There are only 20 garbage trucks plying all over Thimphu. The garbage trucks collect wastes thrice a week. The trucks are monitored through GPS so it is used optimally given the density of population and vast areas.
Chief Environment Officer of Thromde, Yeshi Wangdi, said that the timing of waste collection is a serious concern. “
Thromde has tried every possible way, he said, adding that in Olokha, they carried out a pilot project to collect waste in the evening starting at 5 PM, and they could finish only at 11 PM. “We carried out a survey on this, and we found many tenants complaining about the disturbances caused by the vehicles at night,” he said. Likewise, he said that they even tried with the morning garbage collection but it was not effective.
Yeshi Wangdi said that 50 percent of waste is kitchen waste (wet) while rests are PET bottles, plastics and papers. There are very few scrap dealers in Thimphu that buy PET bottles and papers. He said that the kitchen waste was dumped in Serbithang and it is now dumped in Memelakha.
As for home composting, he said, residents have to add yeast, sugar, yogurt and rice husk into the kitchen waste and leave it for fragmentation, and thereafter they can keep adding the waste into it.
“Likewise, for the PET bottles and papers recycling; Green Road always requires PET bottles and plastics to build roads, and even electric post can be made from PET bottles. Such electric post can be used by farmers to avoid short circuit of electric wires and prevention of root fences being ruined by rains.

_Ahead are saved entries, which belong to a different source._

Crystal record: Si3C2Ge (P3m1)

The starting structure is that of SiC (F-43m), with 1/3 of the C replaced by Ge in one ordered arrangement.

Method
The geometry is from PBE (VASP, 520 eV cutoff) under symmetry constraints. Values from the machine-learned potential PET-MAD-S 1.6 follow a separate relaxation.

Computing times, on virtual CPUs of a shared Intel Xeon (Granite Rapids) server
Method | k-points | One run
PBE (VASP) | 13×13×4 | not given
r2SCAN (GPAW) | 13×13×4 | 2.7 min on 2 CPUs
PET-MAD-S 1.6 | n/a | under 1 s on 1 CPU
One run is the wall time to compute the 6-atom cell from scratch, at fixed geometry with those k-points, plus any analysis of its bands, orbitals and charges, which differs between methods.

A machine-learned potential finds that this structure, once disturbed, distorts and gains at least 141 meV per atom. The density of states is a broadened average over interpolated bands, and can be 20% or more from the value at the Fermi level itself. The formation energy's elemental references include diamond-cubic C. The k-mesh alone can make changes of about 3% in the density of states, so its trend here is hardly resolved.

Structure
The crystal is trigonal (P3m1). Its primitive cell in extended XYZ format, in Å:
6
Lattice="3.2102 0 0 -1.6051 2.7801 0 0 0 8.8266" pbc="T T T"
C 0 0 0.213
C 0 1.853 2.715
Si 0 0 7.144
Si 1.605 0.927 3.277
Si 0 1.853 0.794
Ge 1.605 0.927 5.716

Properties
Property | Method and value
Formation energy (eV/atom) | PBE gives 0.205, PET-MAD-S 1.6 gives 0.168
Volume per atom (Å³) | PBE gives 13.13, PET-MAD-S 1.6 gives 13.12
Bulk modulus (GPa) | PET-MAD-S 1.6 gives 148
Density of states at E_F (states/eV per atom) | PBE gives 0.25

It has no band gap in PBE, and the states at the Fermi level are mainly Si p and Ge p.

Stability
At 0 K, PET-MAD-S 1.6 finds no imaginary vibration in a supercell of 24 atoms. In PBE it is unstable against its elements.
Crystal record: WBiI (P-6m2)

WBiI was built from WAsCl (P-6m2; itself made from WSe2 by substitution) by replacing Cl by I, then replacing As by P, then replacing P by Bi.

How was it computed?
The geometry is from rev-vdW-DF2 (VASP, 450 eV cutoff) under symmetry constraints.

Computing times, on virtual CPUs of a shared server
Method | k-points | One run
rev-vdW-DF2 (VASP) | 13×13×3 | 2.5 min on 2 CPUs
r2SCAN+rVV10 (VASP) | 13×13×3 | 9.1 min on 2 CPUs
One run is the wall time to compute the 6-atom cell from scratch, at fixed geometry with those k-points, plus any analysis of its bands, orbitals and charges, which differs between methods.

The cell's proportions changed by 23% as it relaxed. A machine-learned potential finds that this structure, once disturbed, distorts and gains at least 194 meV per atom. The density of states is a broadened average over interpolated bands, and can be 20% or more from the value at the Fermi level itself. The formation energy's elemental references include the I2 molecule.

Where are the atoms?
The crystal is hexagonal (P-6m2). Its primitive cell in extended XYZ format, in Å:
6
Lattice="3.3897 0 0 -1.6948 2.9356 0 0 0 15.3583" pbc="T T T"
I 0 0 9.726
I 0 0 5.632
Bi 0 1.957 2.144
Bi 0 1.957 13.214
W 0 1.957 7.679
W 0 0 0

What is known of its stability?
In rev-vdW-DF2 it is unstable against its elements.

What does the calculation predict?
Method | Formation energy (eV/atom) | Volume per atom (Å³) | Density of states at E_F (states/eV per atom)
rev-vdW-DF2 | 0.575 | 25.47 | 0.97

It has no band gap in rev-vdW-DF2, and the states at the Fermi level are mainly W d.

Computed properties of Sr2AgInO4 (P4/mmm)

This crystal was built from Ba2AgInO4 (P4/mmm; itself made from Ba2ScCuO4 by substitution) by replacing Ba by Sr.

VASP relaxed the cell in PBE, with PBE PAW potentials (O, Sr_sv, Ag, In_d), a 520 eV cutoff, Gaussian smearing of 0.02 eV. That geometry also served for the hybrid HSE06@PBE (GPAW) and r2SCAN (GPAW). A copy was also relaxed with the machine-learned potential SevenNet-0.

Computing times, on virtual CPUs of a shared server
Method | k-points | One run
PBE (VASP) | 6×6×3 | not given
r2SCAN (GPAW) | 6×6×3 | 3.9 min on 2 CPUs
HSE06@PBE (GPAW) | 4×4×2 | 2 min on 4 CPUs
SevenNet-0 | n/a | under 1 s on 1 CPU
One run is the wall time to compute the 8-atom cell from scratch, at fixed geometry with those k-points, plus any analysis of its bands, orbitals and charges, which differs between methods.

A machine-learned potential finds that this structure, once disturbed, distorts and gains at least 39 meV per atom.

The crystal is tetragonal, P4/mmm (No. 123), with a = 4.113 Å, c = 8.615 Å. Its sites are O 2f (0, 1/2, 0), 2g (0, 0, 0.265); Ag 1b (0, 0, 1/2); In 1a (0, 0, 0); Sr 2h (1/2, 1/2, 0.208). Sr has 8 O at 2.73 to 2.95 Å; In has 6 O at 2.06 to 2.28 Å.

Property | Method and value
Band gap (eV) | PBE gives 1.15, HSE06@PBE gives 2.43, r2SCAN gives 1.53
Formation energy (eV/atom) | PBE gives −1.792, SevenNet-0 gives −1.806
Volume per atom (Å³) | PBE gives 18.22, SevenNet-0 gives 18.38
Harmonic-mean electron mass (m_e) | PBE gives 0.301
Mean electronic permittivity | PBE gives 4.50
Highest TO phonon at Γ (cm⁻¹) | PBE gives 716, SevenNet-0 gives 709

In PBE the gap is indirect; the valence edge is mainly O p and In d; the conduction edge is mainly In s, Ag d and O s.

At 0 K, PBE finds it unstable, with imaginary vibration at the zone centre (down to 86i cm⁻¹).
Trigonal Zr8C4N from first principles

This crystal was built from Hf8C4N (R-3m) by replacing Hf by Zr.

Method
Structure relaxed by r2SCAN in our DFT code. Relaxed separately: the hybrid HSE06 (our DFT code), PBEsol (our DFT code) and the machine-learned potential PET-MAD-S 1.6.

Computing times, on virtual CPUs of a shared AMD EPYC server
Method | k-points | One run
r2SCAN (our DFT code) | 6×6×6 | 74 s on 1 CPU
r2SCAN (VASP) | 6×6×6 | not given
PBEsol (our DFT code) | 6×6×6 | 38 s on 1 CPU
r2SCAN+SOC (our DFT code) | 6×6×6 | 74 s on 2 CPUs
HSE06 (our DFT code) | 6×6×6 | 35 s on 8 CPUs
HISS (our DFT code) | 6×6×6 | 42 s on 8 CPUs
PET-MAD-S 1.6 | n/a | under 1 s on 1 CPU
One run is the wall time to compute the 13-atom cell from scratch, at fixed geometry with those k-points, plus any analysis of its bands, orbitals and charges, which differs between methods.

The formation energy's elemental references include diamond-cubic C. HSE06 tends to make a metal's bands too wide and its moments too large, so a GGA is often nearer to measurement. The density of states is a broadened average over interpolated bands, and can be 20% or more from the value at the Fermi level itself. A review of the runs doubts the density of states, as the average over energy may be far from the value at the Fermi level itself, and can even change the other way.

Structure
data_Zr8C4N
_symmetry_space_group_name_H-M 'R-3m'
_symmetry_Int_Tables_number 166
_cell_length_a 6.643
_cell_length_b 6.643
_cell_length_c 16.151
_cell_angle_alpha 90
_cell_angle_beta 90
_cell_angle_gamma 120
loop_
_atom_site_label
_atom_site_fract_x
_atom_site_fract_y
_atom_site_fract_z
C1 0 0 0
C2 0 0.5 0
N1 0 0 0.5
Zr1 0 0 0.256
Zr2 0.1712 0.3424 0.0795

Stability
At 0 K, PET-MAD-S 1.6 finds no imaginary vibration at the zone centre.

Properties
Property | Method and value
Formation energy (eV/atom) | r2SCAN gives −1.039, HSE06 gives −1.021, PBEsol gives −0.965, PET-MAD-S 1.6 gives −1.020
Volume per atom (Å³) | r2SCAN gives 15.83, HSE06 gives 15.63, PBEsol gives 15.40, PET-MAD-S 1.6 gives 16.04
Bulk modulus (GPa) | PET-MAD-S 1.6 gives 133
Density of states within 0.4 eV of E_F (states/eV per atom) | r2SCAN gives 0.36, HSE06 gives 0.27, PBEsol gives 0.40

It has no band gap in r2SCAN, and the states at the Fermi level are mainly Zr d. It has none in HSE06 or HISS either.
Computed properties of SbTe2Se3 (Pm)

SbTe2Se3 was built from SbTe5 (P2/m) by replacing 60% of the Te by Se in an ordered pattern.

How was it computed?
The geometry is from r2SCAN (our DFT code, 500 eV cutoff) under symmetry constraints. Values from the hybrid HSE06 (our DFT code), PBEsol (our DFT code) and the machine-learned potential PET-OMAD-S follow a separate relaxation.

Computing times, on virtual CPUs of a shared AMD EPYC server
Method | k-points | One run
r2SCAN (our DFT code) | 7×10×5 | 2.2 min on 1 CPU
r2SCAN (VASP) | 7×10×5 | not given
PBEsol (our DFT code) | 7×10×5 | 82 s on 1 CPU
r2SCAN+SOC (our DFT code) | 7×10×5 | 2 min on 4 CPUs
r2SCAN-L (VASP) | 7×10×5 | not given
HSE06 (our DFT code) | 6×8×4 | 77 s on 6 CPUs
PET-OMAD-S | n/a | under 1 s on 1 CPU
One run is the wall time to compute the 6-atom cell from scratch, at fixed geometry with those k-points, plus any analysis of its bands, orbitals and charges, which differs between methods.

HSE06 tends to make a metal's bands too wide and its moments too large, so a GGA is often nearer to measurement. The density of states is a broadened average over interpolated bands, and can be 20% or more from the value at the Fermi level itself.

Where are the atoms?
{"space_group": "Pm (No. 6)", "abc_angstrom": [5.718, 4.033, 7.49], "angles": [90, 94.21, 90], "sites": [["Sb", "1a", 0.9928, 0, 0.0055], ["Te", "1b", 0.9979, 0.5, 0.5002], ["Se", "1a", 0.2571, 0, 0.342], ["Se", "1a", 0.7403, 0, 0.6617], ["Te", "1b", 0.3415, 0.5, 0.8612], ["Se", "1b", 0.6705, 0.5, 0.1293]]}

What does the calculation predict?
Formation energy (eV/atom): r2SCAN gives −0.032, HSE06 gives 0.014, PBEsol gives −0.068, PET-OMAD-S gives −0.089
Volume per atom (Å³): r2SCAN gives 28.70, HSE06 gives 29.18, PBEsol gives 26.88, PET-OMAD-S gives 26.45
Bulk modulus (GPa): PET-OMAD-S gives 45
Density of states within 0.4 eV of E_F (states/eV per atom): r2SCAN gives 0.42, HSE06 gives 0.34, PBEsol gives 0.44

It has no band gap in r2SCAN, and the states at the Fermi level are mainly Se p and Te p. It has none in HSE06 either.

What is known of its stability?
At 0 K, r2SCAN finds it unstable, with imaginary vibration at the zone centre (down to 49i cm⁻¹), though local-orbital LDA in the program CP2K finds no imaginary vibration at the zone centre.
Crystal record: LaNi2BiC (Cmcm)

LaNi2BiC was modelled from LaNi2AsN (Cmcm) by replacing As by P, then replacing N by C, then replacing P by Bi.

We optimised the atoms and lattice with plane-wave r2SCAN in our DFT code, keeping the symmetry. For comparison we relaxed it with the hybrid HSE06 (our DFT code), PBEsol (our DFT code) and the machine-learned potential MACE-MPA-0.

Computing times, on virtual CPUs of a shared AMD EPYC server
Method | k-points | One run
r2SCAN (our DFT code) | 10×10×5 | 1.8 min on 1 CPU
PBEsol (our DFT code) | 10×10×5 | 66 s on 1 CPU
rSCAN (VASP) | 10×10×5 | not given
HSE06 (our DFT code) | 10×10×5 | 55 s on 16 CPUs
MACE-MPA-0 | n/a | under 1 s on 1 CPU
PBEsol+DMFT (w2dynamics) | 10×10×6 | not given
One run is the wall time to compute the 10-atom cell from scratch, at fixed geometry with those k-points, plus any analysis of its bands, orbitals and charges, which differs between methods. DMFT's k-points and times are for primitive cells, which can have fewer atoms, and one run covers its bands and all the iterations of its loop.

The properties listed below are for a state with no moment on Ni. The formation energy's elemental references include diamond-cubic C. HSE06 tends to make a metal's bands too wide and its moments too large, so a GGA is often nearer to measurement. The density of states is a broadened average over interpolated bands, and can be 20% or more from the value at the Fermi level itself.

Orthorhombic, Cmcm (No. 63), with a = 4.126 Å, b = 12.579 Å, c = 6.957 Å
C 4a (0, 0, 0)
Ni 8f (0, 0.1332, 0.571)
Bi 4c (0, 0.2697, 1/4)
La 4c (0, 0.5510, 1/4)

At 0 K, r2SCAN finds no imaginary vibration at the zone centre, though MACE-MPA-0 finds it unstable, with imaginary vibration in a supercell of 80 atoms (down to 40i cm⁻¹).

Property | r2SCAN | HSE06 | PBEsol | MACE-MPA-0
Formation energy (eV/atom) | −0.255 | −0.198 | −0.212 | −0.215
Volume per atom (Å³) | 18.05 | 17.85 | 17.47 | 18.46
Bulk modulus (GPa) | n/a | n/a | 98 | 73
Density of states at E_F (states/eV per atom) | 0.69 | 0.49 | 0.72 | n/a
Shear modulus (GPa) | n/a | n/a | 42 | 28
Debye temperature from elasticity (K) | n/a | n/a | 276 | 227
Highest phonon at Γ (cm⁻¹) | 931 | n/a | 927 | 803

It has no band gap in r2SCAN. It has none in HSE06 either. VdW-DF2 in the program VASP disagrees on the volume per atom, giving 20.35 Å³. Dynamical mean-field theory (PBEsol+DMFT in w2dynamics; U = 8.5 eV and J = 0.93 eV on Ni d; no 4f states) describes the paramagnet at 600 K. Such results depend on U and J. The paramagnet is a Fermi liquid. It has a mass enhancement of 1.2 and no large unscreened d moment.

Crystal record: La2Co3Ir3Rh4 (Imm2)

La2Co3Ir3Rh4 was modelled from LaIr3Rh2 (P6/mmm) by replacing 50% of the Ir by Co in an ordered pattern.

PBEsol: plane-wave DFT (VASP), gave the structure
MACE-MPA-0: machine-learned potential, relaxed for itself
r2SCAN: meta-GGA DFT (VASP), at the PBEsol geometry

Computing times, on virtual CPUs of a shared Intel Xeon server
Method | k-points | One run
PBEsol (VASP) | 6×6×6 | not given
r2SCAN (VASP) | 6×6×6 | not given
MACE-MPA-0 | n/a | under 1 s on 1 CPU
PBEsol+DMFT (w2dynamics) | 8×8×8 | 20 min on 16 CPUs
One run is the wall time to compute the 12-atom cell from scratch, at fixed geometry with those k-points, plus any analysis of its bands, orbitals and charges, which differs between methods. DMFT's k-points and times are for primitive cells, which can have fewer atoms, and one run covers its bands and all the iterations of its loop.

The density of states is a broadened average over interpolated bands, and can be 20% or more from the value at the Fermi level itself. The spins were started parallel, and another order may lie lower.

The crystal is orthorhombic (Imm2). Its primitive cell in fractional coordinates:
a, b, c = 5.107, 6.664, 6.664 Å; α, β, γ = 100.4°, 112.53°, 67.47°
Rh 0.6642 0.3399 0.6703
Rh 0.6642 0.8297 0.1601
Rh 0.3338 0.1601 0.8297
Rh 0.3338 0.6703 0.3399
La 0.998 0.0042 0.0042
La 0.998 0.4958 0.4958
Ir 0.5072 0.25 0.25
Ir 0.0016 0.5042 0.9958
Ir 0.5099 0.9958 0.5042
Co 0.4924 0.75 0.75
Co 0.0044 0.994 0.506
Co 0.4925 0.506 0.994

At 0 K, MACE-MPA-0 finds a vibration that is very soft or unstable. Its PBEsol energy of mixing from LaIr3Rh2 and LaCo3Rh2 in the P6/mmm structure is −8 meV/atom.

Property | PBEsol | MACE-MPA-0 | r2SCAN
Formation energy (eV/atom) | −0.193 | −0.246 | n/a
Spin moment per atom (μB) | 0.36 | n/a | 0.54
Volume per atom (Å³) | 16.11 | 16.97 | n/a
Density of states within 0.4 eV of E_F (states/eV per atom) | 1.44 | n/a | 1.09

It has no band gap in PBEsol, and the states at the Fermi level are mainly Co d and Rh d. Dynamical mean-field theory (PBEsol+DMFT in w2dynamics; U = 7.3 eV and J = 0.88 eV on Co d; U = 4.5 eV and J = 0.67 eV on Rh d; no 4f states) describes the paramagnet at 600 K. Such results depend on U and J. The paramagnet is a metal whose quasiparticles are damped, so its mass enhancement is rough. It has a mass enhancement of 1.9 and unscreened d moments of up to 1.0 μB.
Computed properties of Pd8Ge3Si (Pmm2)

This crystal was modelled from Ni8Ge3Si (Pmm2; itself made from Ni2Ge by substitution) by replacing Ni by Pd.

How was it computed?
Structure relaxed by r2SCAN in the program VASP. Relaxed separately: PBEsol (VASP) and the machine-learned potential MACE-MPA-0.

Computing times, on virtual CPUs of a shared Intel Xeon server
Method | k-points | One run
r2SCAN (VASP) | 8×7×5 | 3.4 min on 8 CPUs
PBEsol (VASP) | 8×7×5 | 3.4 min on 2 CPUs
LAK (VASP) | 8×7×5 | 6.2 min on 4 CPUs
MACE-MPA-0 | n/a | under 1 s on 1 CPU
One run is the wall time to compute the 12-atom cell from scratch, at fixed geometry with those k-points, plus any analysis of its bands, orbitals and charges, which differs between methods.

A machine-learned potential finds that this structure, once disturbed, distorts and gains at least 79 meV per atom. The density of states is a broadened average over interpolated bands, and can be 20% or more from the value at the Fermi level itself.

What does the calculation predict?
Property | Method and value
Formation energy (eV/atom) | r2SCAN gives −0.401, PBEsol gives −0.471, MACE-MPA-0 gives −0.448
Volume per atom (Å³) | r2SCAN gives 14.80, PBEsol gives 14.44, MACE-MPA-0 gives 15.16
Density of states within 0.4 eV of E_F (states/eV per atom) | r2SCAN gives 0.43, PBEsol gives 0.45

It has no band gap in r2SCAN.

What is known of its stability?
At 0 K, MACE-MPA-0 finds it unstable, with imaginary vibration at the zone centre (down to 80i cm⁻¹).

Where are the atoms?
The crystal is orthorhombic (Pmm2). Its primitive cell in extended XYZ format, in Å:
12
Lattice="0 4.3716 0 5.6656 0 0 0 0 -7.1707" pbc="T T T"
Si 2.833 0 -4.911
Pd 2.833 2.186 -6
Pd 0 0 -4.709
Pd 4.233 0 -7.142
Pd 1.432 0 -7.142
Pd 2.833 0 -2.52
Pd 0 2.186 -1.132
Pd 4.245 2.186 -3.596
Pd 1.421 2.186 -3.596
Ge 0 2.186 -5.872
Ge 0 0 -2.284
Ge 2.833 2.186 -1.29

Crystal record: W2SiGe (Immm)

This crystal was built from Ti2SiGe (Pm; itself made from TiSi by substitution) by replacing Ti by W.

How was it computed?
VASP relaxed the cell in PBE, with PBE PAW potentials (Si, Ge_d, W_sv), a 500 eV cutoff, Gaussian smearing of 0.1 eV. A copy was also relaxed with the machine-learned potential MACE-MPA-0.

Computing times, on virtual CPUs of a shared server
Method | k-points | One run
PBE (VASP) | 12×12×10 | 4.9 min on 2 CPUs
r2SCAN (VASP) | 12×12×10 | 5.3 min on 8 CPUs
MACE-MPA-0 | n/a | under 1 s on 1 CPU
One run is the wall time to compute the 4-atom cell from scratch, at fixed geometry with those k-points, plus any analysis of its bands, orbitals and charges, which differs between methods.

The cell's proportions changed by 26% as it relaxed. A machine-learned potential finds that this structure, once disturbed, distorts and gains at least 309 meV per atom. The density of states is a broadened average over interpolated bands, and can be 20% or more from the value at the Fermi level itself. The Fermi velocity is from interpolated bands, which at times puts it 10 to 20% too low.

Where are the atoms?
data_W2SiGe
_symmetry_space_group_name_H-M 'Immm'
_symmetry_Int_Tables_number 71
_cell_length_a 3.237
_cell_length_b 4.671
_cell_length_c 8.088
_cell_angle_alpha 90
_cell_angle_beta 90
_cell_angle_gamma 90
loop_
_atom_site_label
_atom_site_fract_x
_atom_site_fract_y
_atom_site_fract_z
Si1 0 0 0.5
W1 0 0.5 0.2439
Ge1 0 0 0

What does the calculation predict?
Formation energy (eV/atom): PBE gives 0.358, MACE-MPA-0 gives 0.314
Volume per atom (Å³): PBE gives 15.29, MACE-MPA-0 gives 14.96
Density of states at E_F (states/eV per atom): PBE gives 0.74
Mean Fermi velocity (10⁵ m/s): PBE gives 6.1

It has no band gap in PBE, and the states at the Fermi level are mainly W d.

What is known of its stability?
At 0 K, MACE-MPA-0 finds it unstable, with imaginary vibration at the zone centre (down to 152i cm⁻¹). In PBE it is unstable against its elements.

Ta3NbRh12 (Im-3m)

Ta3NbRh12 was derived from TaRh3 (Pm-3m) by replacing 25% of the Ta by Nb in an ordered pattern.

r2SCAN: meta-GGA DFT (VASP), gave the structure
MACE-MPA-0: machine-learned potential, relaxed for itself
MS1: meta-GGA DFT (VASP), relaxed for itself

Computing times, on virtual CPUs of a shared Intel Xeon server
Method | k-points | One run
r2SCAN (VASP) | 5×5×5 | 2.4 min on 4 CPUs
MS1 (VASP) | 5×5×5 | 2.8 min on 4 CPUs
MACE-MPA-0 | n/a | under 1 s on 1 CPU
One run is the wall time to compute the 16-atom cell from scratch, at fixed geometry with those k-points, plus any analysis of its bands, orbitals and charges, which differs between methods.

MS1 is a meta-GGA “made simple”, with one fitted parameter. The density of states is a broadened average over interpolated bands, and can be 20% or more from the value at the Fermi level itself.

data_Ta3NbRh12
_symmetry_space_group_name_H-M 'Im-3m'
_symmetry_Int_Tables_number 229
_cell_length_a 7.739
_cell_length_b 7.739
_cell_length_c 7.739
_cell_angle_alpha 90
_cell_angle_beta 90
_cell_angle_gamma 90
loop_
_atom_site_label
_atom_site_fract_x
_atom_site_fract_y
_atom_site_fract_z
Rh1 0 0.25 0.25
Nb1 0 0 0
Ta1 0 0 0.5

Property | r2SCAN | MACE-MPA-0 | MS1
Formation energy (eV/atom) | −0.624 | −0.589 | −0.654
Volume per atom (Å³) | 14.48 | 14.89 | 14.30
Bulk modulus (GPa) | n/a | 280 | n/a
Density of states within 0.4 eV of E_F (states/eV per atom) | 0.57 | n/a | 0.47

It has no band gap in r2SCAN, and the states at the Fermi level are mainly Rh d.

At 0 K, MACE-MPA-0 finds no imaginary vibration at the zone centre.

Crystal record: LiMg6FeO8 (P4/mmm)

The starting structure is Materials Project mp-1032467.

VASP relaxed the atoms and the lattice in PBE+U, with PBE PAW potentials (Li_sv, O, Mg, Fe_pv), a 520 eV cutoff, Gaussian smearing of 0.05 eV, U = 5.3 eV on Fe d and 6×6×3 k-points along the computed cell's own vectors. r2SCAN was run once at that geometry, with no U, from the same starting spins. The spins are collinear and spin–orbit coupling is left out, so no moment has an orbital part. An atom's moment is the part within a sphere round it, so the atoms' moments needn't add up to the cell's. In a test, such moments on V to Ni lay typically 0.2 to 0.4 μB from measured ordered moments.

Computing times, on virtual CPUs of a shared server
Method | k-points | Work | Runs | Total CPU time
PBE+U (VASP) | 6×6×3 | 1 cell of 16 atoms, relaxed | 2 | 4.7 min
r2SCAN (VASP) | 6×6×3 | 1 cell of 16 atoms, fixed geometry | 1 | 7.8 min
A total includes any relaxation, mostly from another method's geometry, and further runs for band edges, spin states, other properties or references, whose cells and meshes can differ.

The PBE+U formation energy is against the pure elements, each relaxed by the same method but with no U on Fe. It includes the fitted corrections of Wang et al. (2021) that the Materials Project uses: −0.687 eV for each O and −2.256 eV for each Fe. In a test on known compounds, such values lay typically 0.05 eV per atom from measured enthalpies, and over 0.18 in one case of ten. It doesn't show whether the crystal is stable against other compounds.

The crystal is tetragonal, P4/mmm (No. 123), with a = 4.205 Å, c = 8.541 Å. These and the sites are of the conventional cell, and the computed one has 16 atoms.

Element | Site | Position | Spin moment in PBE+U (μB) | Spin moment in r2SCAN (μB)
Li | 1c | 1/2, 1/2, 0 | 0.00 | 0.00
O | 2g | 0, 0, 0.2411 | 0.09 | 0.11
O | 2h | 1/2, 1/2, 0.2568 | 0.00 | 0.00
O | 2f | 0, 1/2, 0 | 0.18 | 0.23
O | 2e | 0, 1/2, 1/2 | 0.01 | 0.01
Mg | 1b | 0, 0, 1/2 | 0.00 | 0.00
Mg | 1d | 1/2, 1/2, 1/2 | 0.00 | 0.00
Mg | 4i | 0, 1/2, 0.2472 | 0.00 | 0.00
Fe | 1a | 0, 0, 0 | 4.32 | 4.15

Net spin moment of the 16-atom cell: PBE+U gives 5.00 μB, r2SCAN gives 4.99 μB
Formation energy: PBE+U gives −2.771 eV/atom
Volume: PBE+U gives 9.44 Å³ per atom

In PBE+U the state given has parallel spins, and a gap at the computed k-points. Its spins started with sizes of 5 μB on Fe. The crystal was relaxed from a start with parallel spins. No other order was tried, so the true one is left open. The relaxation kept the symmetry of the atoms and their starting spins. Any distortions of under 0.02 Å were then averaged out.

The Thromde is setting up a PET bottle collection center in Changzamtog where anyone can contact the center if they have PET bottles for sale. “A community in Dechencholing did, and they sold 600 kgs of PET bottles to Green Road and they were paid,” he added. In terms of paper waste, he said that Greener Way and YDF buy such papers.
Thromde has started a home composting pilot with the Dechencholing community. “We have started this initiative with RBA. We are done with the discussion with RBG and RBP, however we are yet to start,” he said. The next target is Centenary Farmers’ Market (CFM), and they are discussing on issuing a separate space (to make a home composting) since it is a large community dealing with organic products, he said.
And likewise, Thromde said the issue in JDWNRH is solved as very less kitchen waste comes to Memelakha. “We are going to make people aware of such ideas, and we will fully scale up by this year,” he added.